The message below about the ALS implementation in Spark contains a block of labeled fields that starts with "Summary:" and ends with "Reporter:". List every field in that block with its value, in the order given.

> [PAGE EXTRACT]:
□ □ □ □ □

You are viewing a plain text version of this content. The canonical link for it is here.

Posted to issues@spark.apache.org by "Jerry Lam (JIRA)" <ji...@apache.org> on 2018/06/25 20:45:00 UTC

[jira] [Created] (SPARK-24652) Strange ALS Implementation for Implicit Feedback

Jerry Lam created SPARK-24652:
---------------------------------

             Summary: Strange ALS Implementation for Implicit Feedback
                 Key: SPARK-24652
                 URL: https://issues.apache.org/jira/browse/SPARK-24652
             Project: Spark
          Issue Type: Bug
          Components: ML
    Affects Versions: 2.3.1
            Reporter: Jerry Lam


Hi there,

I'm evaluating the ALS implementation from Spark ML. Does Spark implement the algorithm described in "Collaborative Filtering for Implicit Feedback Datasets"? because if it is, I think the implementation returns result that is incorrect.

□ □ □ □ □

> [DATA TO EXAMINE]:
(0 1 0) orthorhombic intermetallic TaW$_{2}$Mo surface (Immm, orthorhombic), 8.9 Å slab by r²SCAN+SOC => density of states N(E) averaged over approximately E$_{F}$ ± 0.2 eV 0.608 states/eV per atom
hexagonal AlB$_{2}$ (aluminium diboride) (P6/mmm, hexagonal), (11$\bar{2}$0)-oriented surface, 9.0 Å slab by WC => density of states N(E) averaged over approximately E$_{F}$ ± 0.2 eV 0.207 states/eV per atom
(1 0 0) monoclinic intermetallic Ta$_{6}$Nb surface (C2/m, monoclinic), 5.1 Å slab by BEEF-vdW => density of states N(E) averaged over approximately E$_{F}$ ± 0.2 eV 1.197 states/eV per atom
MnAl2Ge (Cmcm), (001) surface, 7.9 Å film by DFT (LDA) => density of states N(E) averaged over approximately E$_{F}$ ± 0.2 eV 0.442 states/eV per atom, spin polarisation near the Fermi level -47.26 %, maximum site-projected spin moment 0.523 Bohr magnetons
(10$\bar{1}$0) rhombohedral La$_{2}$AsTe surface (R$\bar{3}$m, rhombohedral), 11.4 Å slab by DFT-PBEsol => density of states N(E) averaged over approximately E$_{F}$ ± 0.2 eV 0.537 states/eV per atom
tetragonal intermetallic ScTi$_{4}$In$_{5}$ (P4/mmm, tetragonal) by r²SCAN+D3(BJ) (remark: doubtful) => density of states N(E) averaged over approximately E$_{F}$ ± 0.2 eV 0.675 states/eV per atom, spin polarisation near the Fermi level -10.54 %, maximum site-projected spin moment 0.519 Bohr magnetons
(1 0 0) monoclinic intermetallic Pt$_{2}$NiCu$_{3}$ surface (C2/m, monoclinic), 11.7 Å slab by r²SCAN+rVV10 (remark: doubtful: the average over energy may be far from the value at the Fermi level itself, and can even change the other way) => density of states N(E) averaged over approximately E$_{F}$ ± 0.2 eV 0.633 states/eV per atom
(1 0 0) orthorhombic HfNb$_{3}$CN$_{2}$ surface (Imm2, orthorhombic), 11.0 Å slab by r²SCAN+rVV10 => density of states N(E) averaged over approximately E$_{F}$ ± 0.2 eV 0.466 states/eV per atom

□ □ □ □ □

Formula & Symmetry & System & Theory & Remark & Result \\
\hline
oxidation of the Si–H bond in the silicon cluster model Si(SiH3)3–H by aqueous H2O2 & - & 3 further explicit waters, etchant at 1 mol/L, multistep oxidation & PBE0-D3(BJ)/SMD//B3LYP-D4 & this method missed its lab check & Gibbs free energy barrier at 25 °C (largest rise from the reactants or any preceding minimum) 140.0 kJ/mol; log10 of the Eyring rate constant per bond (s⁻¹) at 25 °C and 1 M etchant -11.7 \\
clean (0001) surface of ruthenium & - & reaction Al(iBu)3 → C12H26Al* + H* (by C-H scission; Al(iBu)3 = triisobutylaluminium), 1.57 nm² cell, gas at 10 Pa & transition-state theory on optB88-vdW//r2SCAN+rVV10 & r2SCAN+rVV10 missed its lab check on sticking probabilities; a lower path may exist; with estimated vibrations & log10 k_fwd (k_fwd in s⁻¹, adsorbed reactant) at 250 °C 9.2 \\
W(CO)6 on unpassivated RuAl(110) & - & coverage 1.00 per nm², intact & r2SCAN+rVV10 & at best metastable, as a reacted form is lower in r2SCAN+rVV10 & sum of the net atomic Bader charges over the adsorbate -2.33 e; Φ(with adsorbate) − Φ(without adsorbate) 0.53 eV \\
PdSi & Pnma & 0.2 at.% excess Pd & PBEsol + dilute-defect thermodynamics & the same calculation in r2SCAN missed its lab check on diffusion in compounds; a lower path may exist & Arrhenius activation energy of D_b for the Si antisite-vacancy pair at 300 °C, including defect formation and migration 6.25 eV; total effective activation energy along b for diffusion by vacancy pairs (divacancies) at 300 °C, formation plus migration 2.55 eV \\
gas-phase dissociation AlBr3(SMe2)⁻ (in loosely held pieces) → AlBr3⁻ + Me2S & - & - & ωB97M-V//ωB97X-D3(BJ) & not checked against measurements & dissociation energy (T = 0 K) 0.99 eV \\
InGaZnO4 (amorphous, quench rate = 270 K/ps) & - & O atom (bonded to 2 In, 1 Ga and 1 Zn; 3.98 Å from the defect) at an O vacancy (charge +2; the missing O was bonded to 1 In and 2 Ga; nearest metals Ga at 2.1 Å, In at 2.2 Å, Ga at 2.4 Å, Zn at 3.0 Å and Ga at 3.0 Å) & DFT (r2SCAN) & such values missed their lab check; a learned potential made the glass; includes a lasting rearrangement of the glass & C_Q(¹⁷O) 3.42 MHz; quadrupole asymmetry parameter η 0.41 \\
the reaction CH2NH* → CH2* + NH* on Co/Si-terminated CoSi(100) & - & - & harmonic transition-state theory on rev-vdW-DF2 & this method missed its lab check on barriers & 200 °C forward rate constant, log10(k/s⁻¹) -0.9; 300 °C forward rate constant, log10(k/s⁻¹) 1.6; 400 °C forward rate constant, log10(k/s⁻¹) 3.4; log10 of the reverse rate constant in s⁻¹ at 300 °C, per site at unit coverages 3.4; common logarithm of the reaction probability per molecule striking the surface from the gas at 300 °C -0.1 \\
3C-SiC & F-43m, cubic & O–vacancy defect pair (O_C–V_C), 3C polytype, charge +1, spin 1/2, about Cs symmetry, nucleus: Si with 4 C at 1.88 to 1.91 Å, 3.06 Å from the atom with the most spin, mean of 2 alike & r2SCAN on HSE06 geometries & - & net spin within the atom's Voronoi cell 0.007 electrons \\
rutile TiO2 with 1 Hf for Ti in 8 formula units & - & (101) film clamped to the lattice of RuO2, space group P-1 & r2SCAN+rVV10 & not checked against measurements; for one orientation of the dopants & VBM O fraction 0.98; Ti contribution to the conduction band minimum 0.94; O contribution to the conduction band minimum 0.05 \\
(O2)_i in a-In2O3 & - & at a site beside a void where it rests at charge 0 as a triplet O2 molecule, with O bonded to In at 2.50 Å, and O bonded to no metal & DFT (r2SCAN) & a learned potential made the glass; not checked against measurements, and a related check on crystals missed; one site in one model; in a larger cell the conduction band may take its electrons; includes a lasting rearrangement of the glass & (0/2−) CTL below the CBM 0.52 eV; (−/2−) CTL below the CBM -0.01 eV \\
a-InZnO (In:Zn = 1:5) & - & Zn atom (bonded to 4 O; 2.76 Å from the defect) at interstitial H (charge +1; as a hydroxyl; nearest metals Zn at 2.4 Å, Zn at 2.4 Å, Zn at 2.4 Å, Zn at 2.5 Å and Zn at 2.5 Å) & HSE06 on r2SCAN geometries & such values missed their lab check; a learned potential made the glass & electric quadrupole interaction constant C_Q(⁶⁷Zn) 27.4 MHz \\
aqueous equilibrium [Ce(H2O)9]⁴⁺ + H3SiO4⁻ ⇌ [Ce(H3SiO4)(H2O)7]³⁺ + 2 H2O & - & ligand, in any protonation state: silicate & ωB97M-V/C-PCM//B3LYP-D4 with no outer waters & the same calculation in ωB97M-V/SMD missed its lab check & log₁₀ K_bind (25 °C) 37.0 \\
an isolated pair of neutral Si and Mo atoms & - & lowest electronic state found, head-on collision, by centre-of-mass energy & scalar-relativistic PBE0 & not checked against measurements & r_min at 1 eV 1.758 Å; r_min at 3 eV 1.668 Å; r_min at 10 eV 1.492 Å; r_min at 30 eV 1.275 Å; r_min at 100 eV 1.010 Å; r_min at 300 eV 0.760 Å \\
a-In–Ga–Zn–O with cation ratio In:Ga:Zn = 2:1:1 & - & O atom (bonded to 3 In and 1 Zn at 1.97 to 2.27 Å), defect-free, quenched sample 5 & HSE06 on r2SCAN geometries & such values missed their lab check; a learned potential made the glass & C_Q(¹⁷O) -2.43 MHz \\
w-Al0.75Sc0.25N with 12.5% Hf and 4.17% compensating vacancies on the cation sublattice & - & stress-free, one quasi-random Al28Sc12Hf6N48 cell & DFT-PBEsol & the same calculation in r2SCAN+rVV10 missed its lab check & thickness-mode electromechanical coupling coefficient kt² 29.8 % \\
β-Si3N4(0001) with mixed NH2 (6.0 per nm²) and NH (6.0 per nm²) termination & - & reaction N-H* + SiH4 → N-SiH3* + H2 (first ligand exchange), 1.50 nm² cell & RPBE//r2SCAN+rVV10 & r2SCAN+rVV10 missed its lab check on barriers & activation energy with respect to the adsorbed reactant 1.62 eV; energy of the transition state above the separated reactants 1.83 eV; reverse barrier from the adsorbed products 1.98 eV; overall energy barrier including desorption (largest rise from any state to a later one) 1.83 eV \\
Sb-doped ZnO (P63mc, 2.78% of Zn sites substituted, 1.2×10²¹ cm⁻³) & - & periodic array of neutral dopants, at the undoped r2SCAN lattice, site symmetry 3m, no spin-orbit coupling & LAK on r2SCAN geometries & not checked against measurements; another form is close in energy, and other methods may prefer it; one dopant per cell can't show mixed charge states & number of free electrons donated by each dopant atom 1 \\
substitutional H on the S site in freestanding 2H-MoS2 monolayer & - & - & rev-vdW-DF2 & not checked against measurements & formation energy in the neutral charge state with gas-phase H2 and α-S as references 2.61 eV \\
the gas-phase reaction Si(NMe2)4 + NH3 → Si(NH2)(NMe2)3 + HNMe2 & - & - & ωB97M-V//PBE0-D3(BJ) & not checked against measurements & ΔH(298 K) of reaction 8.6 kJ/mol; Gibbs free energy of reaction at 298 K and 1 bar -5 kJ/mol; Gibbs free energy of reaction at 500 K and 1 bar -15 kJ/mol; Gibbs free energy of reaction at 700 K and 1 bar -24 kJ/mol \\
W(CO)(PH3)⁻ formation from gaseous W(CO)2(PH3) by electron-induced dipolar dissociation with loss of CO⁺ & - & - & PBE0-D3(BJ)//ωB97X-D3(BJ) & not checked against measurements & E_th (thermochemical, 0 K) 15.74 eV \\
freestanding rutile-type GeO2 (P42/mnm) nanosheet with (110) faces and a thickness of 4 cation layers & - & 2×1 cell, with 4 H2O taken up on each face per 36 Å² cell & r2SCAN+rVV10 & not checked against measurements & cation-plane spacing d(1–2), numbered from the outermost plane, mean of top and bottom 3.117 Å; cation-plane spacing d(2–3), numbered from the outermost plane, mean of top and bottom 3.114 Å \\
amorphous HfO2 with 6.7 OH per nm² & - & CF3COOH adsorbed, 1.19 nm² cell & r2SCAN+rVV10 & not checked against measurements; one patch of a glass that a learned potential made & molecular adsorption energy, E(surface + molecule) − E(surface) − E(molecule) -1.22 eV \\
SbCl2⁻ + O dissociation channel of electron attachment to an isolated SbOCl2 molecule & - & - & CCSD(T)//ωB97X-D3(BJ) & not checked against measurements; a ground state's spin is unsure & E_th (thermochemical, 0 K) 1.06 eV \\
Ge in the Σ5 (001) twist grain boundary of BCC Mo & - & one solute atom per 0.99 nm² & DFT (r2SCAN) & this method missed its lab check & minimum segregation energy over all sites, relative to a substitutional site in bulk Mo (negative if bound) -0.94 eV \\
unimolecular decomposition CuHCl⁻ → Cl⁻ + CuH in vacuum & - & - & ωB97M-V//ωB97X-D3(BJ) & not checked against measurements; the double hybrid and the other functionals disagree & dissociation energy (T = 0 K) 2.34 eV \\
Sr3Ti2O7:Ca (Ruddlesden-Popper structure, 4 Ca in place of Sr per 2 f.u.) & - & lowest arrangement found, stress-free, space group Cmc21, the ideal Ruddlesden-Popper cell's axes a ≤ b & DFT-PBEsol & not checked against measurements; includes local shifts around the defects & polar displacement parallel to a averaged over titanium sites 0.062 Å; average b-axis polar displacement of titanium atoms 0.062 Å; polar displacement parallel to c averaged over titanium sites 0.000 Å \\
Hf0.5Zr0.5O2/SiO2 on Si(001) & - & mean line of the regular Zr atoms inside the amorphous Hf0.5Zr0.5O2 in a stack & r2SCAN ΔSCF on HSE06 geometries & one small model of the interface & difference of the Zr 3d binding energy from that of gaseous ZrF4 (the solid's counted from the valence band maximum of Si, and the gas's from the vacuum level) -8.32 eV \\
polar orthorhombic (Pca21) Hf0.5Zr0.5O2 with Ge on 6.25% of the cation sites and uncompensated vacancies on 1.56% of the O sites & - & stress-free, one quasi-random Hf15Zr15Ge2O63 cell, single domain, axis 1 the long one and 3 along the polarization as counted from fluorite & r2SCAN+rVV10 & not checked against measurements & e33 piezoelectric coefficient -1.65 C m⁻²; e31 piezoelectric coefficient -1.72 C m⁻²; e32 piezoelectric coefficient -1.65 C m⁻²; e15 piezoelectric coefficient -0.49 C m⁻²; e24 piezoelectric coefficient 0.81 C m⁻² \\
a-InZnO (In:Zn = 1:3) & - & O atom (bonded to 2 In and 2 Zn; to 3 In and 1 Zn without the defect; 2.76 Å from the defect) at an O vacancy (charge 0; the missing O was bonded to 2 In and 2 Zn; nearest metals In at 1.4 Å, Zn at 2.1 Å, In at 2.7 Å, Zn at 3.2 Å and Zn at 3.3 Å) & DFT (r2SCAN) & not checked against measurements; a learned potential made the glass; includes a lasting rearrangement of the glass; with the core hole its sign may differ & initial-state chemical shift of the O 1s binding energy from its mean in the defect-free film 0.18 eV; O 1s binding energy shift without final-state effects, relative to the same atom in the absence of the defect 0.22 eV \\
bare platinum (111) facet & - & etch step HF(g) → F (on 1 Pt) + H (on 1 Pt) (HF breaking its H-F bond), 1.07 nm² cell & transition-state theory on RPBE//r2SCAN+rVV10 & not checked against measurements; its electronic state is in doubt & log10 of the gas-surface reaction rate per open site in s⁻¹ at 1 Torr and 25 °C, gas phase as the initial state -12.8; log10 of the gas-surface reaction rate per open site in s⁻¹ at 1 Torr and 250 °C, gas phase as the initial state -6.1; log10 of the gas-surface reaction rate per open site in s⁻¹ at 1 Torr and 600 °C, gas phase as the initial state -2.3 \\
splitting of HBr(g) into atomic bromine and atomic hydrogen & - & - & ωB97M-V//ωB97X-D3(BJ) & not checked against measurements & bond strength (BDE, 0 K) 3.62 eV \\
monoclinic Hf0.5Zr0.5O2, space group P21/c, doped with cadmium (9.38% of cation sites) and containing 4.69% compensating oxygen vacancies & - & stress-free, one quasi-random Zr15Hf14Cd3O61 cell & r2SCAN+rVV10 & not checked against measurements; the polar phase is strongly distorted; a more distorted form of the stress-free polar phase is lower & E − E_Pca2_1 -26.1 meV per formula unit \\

□ □ □ □ □

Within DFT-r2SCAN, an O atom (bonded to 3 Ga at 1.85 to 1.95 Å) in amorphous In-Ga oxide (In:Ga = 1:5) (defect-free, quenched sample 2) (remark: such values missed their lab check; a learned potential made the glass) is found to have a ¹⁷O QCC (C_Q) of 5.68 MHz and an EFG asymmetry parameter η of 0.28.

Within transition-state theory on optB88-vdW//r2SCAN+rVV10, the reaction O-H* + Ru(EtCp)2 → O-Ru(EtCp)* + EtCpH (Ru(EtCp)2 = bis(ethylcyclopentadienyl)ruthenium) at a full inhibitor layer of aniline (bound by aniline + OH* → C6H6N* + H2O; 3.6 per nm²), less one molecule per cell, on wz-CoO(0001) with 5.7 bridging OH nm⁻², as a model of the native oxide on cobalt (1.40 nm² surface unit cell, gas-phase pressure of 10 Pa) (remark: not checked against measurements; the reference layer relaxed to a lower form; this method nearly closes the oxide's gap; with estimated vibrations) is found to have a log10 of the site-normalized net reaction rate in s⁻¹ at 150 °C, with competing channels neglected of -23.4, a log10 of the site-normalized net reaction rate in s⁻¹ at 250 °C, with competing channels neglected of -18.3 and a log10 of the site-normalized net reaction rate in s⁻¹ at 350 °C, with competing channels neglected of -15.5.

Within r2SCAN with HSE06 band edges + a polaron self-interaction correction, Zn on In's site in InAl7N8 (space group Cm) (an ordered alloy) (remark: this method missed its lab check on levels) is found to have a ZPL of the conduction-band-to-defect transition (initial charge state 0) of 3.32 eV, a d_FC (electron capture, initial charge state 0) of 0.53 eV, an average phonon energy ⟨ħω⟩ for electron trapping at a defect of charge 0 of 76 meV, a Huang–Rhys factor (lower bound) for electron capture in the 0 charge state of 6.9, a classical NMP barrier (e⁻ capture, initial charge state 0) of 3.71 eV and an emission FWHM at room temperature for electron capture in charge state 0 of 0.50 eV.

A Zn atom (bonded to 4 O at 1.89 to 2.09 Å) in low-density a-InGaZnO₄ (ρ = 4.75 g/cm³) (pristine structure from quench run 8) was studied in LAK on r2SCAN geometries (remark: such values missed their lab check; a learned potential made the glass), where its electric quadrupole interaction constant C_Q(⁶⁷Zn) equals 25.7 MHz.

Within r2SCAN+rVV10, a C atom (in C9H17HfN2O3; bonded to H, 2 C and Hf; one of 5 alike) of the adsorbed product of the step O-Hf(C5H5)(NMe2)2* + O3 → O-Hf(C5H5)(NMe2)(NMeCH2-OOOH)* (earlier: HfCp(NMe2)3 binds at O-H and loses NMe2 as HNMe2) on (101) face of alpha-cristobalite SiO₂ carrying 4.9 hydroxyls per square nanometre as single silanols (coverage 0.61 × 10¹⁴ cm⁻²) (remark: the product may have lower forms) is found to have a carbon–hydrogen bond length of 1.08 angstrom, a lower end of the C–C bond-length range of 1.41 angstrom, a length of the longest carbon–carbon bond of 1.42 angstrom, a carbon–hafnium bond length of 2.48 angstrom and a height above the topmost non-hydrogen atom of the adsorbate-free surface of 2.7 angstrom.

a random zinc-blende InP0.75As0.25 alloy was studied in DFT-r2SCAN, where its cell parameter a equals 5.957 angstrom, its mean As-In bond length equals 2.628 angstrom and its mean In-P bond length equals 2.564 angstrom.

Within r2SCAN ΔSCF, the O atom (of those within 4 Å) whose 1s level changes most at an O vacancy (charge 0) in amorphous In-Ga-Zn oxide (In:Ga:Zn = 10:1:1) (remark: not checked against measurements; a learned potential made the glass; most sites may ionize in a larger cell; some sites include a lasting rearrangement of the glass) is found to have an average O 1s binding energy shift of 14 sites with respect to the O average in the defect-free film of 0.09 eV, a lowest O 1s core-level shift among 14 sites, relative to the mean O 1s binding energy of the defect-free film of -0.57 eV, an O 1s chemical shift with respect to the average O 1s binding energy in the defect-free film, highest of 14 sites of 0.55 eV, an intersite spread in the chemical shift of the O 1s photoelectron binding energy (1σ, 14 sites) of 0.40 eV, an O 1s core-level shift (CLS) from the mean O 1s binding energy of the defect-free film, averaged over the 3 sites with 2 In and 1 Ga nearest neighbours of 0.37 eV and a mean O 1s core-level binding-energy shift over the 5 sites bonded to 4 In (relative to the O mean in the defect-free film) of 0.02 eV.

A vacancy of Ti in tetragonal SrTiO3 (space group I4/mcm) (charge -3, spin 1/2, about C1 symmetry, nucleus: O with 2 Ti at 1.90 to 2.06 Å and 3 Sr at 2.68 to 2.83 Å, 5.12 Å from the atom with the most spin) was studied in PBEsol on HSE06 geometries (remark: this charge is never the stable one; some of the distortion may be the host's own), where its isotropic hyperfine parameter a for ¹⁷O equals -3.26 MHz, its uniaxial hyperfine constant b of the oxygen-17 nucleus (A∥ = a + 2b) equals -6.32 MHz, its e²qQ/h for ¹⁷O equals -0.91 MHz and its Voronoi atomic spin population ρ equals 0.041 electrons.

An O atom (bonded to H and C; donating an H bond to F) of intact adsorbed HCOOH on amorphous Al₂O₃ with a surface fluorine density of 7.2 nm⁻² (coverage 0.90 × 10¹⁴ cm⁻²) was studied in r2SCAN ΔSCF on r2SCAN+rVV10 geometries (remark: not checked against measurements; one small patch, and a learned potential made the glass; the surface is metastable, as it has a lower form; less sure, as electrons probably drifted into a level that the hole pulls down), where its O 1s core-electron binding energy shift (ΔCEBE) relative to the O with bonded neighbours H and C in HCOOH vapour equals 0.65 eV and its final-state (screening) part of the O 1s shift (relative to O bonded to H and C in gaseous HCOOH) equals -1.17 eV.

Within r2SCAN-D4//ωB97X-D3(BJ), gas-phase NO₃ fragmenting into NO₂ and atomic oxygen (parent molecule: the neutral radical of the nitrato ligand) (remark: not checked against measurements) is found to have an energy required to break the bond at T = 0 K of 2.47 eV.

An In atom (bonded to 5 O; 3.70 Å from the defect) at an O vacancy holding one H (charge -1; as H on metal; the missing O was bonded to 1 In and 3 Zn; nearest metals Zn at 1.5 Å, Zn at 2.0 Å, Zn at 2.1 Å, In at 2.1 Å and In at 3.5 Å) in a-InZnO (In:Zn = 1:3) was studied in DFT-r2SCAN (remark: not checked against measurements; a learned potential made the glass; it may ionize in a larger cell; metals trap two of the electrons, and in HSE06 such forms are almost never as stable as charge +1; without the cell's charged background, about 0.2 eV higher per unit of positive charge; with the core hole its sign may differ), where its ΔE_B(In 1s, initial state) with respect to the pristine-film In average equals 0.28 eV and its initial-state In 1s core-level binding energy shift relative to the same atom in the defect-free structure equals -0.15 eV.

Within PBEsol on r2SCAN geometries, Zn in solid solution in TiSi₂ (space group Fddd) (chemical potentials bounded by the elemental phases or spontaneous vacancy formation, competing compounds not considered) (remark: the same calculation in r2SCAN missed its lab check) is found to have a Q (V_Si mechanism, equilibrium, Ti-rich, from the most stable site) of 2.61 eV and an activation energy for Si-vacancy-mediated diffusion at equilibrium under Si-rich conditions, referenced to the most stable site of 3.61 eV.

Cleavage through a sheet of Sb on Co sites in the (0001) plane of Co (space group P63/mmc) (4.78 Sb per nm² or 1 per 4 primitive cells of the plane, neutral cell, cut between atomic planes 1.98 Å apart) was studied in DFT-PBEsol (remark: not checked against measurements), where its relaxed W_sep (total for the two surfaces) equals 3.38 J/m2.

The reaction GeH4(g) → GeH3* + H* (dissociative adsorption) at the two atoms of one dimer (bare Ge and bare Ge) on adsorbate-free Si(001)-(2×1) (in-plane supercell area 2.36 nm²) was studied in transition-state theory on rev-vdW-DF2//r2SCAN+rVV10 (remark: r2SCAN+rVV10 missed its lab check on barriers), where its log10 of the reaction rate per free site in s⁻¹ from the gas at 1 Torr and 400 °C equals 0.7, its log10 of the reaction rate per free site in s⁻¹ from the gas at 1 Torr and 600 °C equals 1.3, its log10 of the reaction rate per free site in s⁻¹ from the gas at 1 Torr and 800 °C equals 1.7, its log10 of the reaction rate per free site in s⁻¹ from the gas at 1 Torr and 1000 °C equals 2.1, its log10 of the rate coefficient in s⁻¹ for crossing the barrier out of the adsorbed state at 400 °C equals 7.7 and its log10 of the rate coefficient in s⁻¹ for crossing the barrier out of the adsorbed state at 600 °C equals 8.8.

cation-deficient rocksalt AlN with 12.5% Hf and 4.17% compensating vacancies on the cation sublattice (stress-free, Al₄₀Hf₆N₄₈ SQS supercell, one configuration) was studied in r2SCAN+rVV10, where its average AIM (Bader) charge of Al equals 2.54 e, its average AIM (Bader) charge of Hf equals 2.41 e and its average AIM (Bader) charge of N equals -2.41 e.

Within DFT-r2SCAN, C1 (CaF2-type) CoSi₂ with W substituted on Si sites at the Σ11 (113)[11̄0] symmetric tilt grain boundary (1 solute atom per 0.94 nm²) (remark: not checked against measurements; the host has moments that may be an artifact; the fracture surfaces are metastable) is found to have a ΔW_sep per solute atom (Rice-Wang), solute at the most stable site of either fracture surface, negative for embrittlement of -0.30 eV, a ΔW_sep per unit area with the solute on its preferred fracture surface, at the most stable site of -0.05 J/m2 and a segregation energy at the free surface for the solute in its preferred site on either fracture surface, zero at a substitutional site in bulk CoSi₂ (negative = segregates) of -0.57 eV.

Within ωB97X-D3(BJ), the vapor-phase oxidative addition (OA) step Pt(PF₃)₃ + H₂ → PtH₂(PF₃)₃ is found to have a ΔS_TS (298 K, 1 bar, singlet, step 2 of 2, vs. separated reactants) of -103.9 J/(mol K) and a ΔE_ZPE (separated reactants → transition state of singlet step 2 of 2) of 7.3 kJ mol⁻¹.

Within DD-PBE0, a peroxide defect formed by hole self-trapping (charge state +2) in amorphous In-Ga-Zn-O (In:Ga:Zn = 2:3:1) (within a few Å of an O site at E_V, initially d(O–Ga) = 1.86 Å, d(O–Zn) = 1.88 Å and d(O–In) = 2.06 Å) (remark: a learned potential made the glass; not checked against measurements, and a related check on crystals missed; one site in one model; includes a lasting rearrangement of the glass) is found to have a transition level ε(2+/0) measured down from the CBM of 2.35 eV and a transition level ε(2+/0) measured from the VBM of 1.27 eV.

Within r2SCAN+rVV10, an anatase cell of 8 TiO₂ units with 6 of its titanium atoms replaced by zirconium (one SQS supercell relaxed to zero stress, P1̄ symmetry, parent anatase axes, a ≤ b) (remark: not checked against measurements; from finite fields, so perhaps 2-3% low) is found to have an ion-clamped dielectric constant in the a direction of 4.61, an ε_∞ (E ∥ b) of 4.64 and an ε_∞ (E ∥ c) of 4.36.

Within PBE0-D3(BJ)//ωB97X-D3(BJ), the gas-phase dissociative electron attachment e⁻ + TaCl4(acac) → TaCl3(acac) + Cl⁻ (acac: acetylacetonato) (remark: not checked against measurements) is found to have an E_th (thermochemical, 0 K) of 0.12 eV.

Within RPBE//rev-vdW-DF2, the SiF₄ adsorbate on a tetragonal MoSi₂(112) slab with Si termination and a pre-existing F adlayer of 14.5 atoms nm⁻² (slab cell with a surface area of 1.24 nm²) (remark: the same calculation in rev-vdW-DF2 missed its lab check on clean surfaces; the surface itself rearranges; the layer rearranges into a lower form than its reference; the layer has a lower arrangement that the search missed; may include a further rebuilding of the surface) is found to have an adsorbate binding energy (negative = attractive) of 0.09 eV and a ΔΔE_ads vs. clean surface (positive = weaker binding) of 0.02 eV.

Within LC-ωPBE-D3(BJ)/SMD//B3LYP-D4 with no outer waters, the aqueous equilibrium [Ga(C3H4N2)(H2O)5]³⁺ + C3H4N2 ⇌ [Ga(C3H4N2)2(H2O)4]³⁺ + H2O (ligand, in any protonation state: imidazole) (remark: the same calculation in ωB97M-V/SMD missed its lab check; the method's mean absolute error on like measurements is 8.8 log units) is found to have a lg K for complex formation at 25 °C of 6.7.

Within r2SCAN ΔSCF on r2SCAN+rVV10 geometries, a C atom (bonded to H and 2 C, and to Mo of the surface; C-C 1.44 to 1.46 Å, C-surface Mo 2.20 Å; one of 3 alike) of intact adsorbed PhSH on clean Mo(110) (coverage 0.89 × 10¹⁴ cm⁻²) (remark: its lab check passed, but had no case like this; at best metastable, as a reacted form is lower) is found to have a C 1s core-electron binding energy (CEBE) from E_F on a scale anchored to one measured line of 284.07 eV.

□ □ □ □ □

> [ANSWER TO THIS EXERCISE]:
- Summary: Strange ALS Implementation for Implicit Feedback
- Key: SPARK-24652
- URL: https://issues.apache.org/jira/browse/SPARK-24652
- Project: Spark
- Issue Type: Bug
- Components: ML
- Affects Versions: 2.3.1
- Reporter: Jerry Lam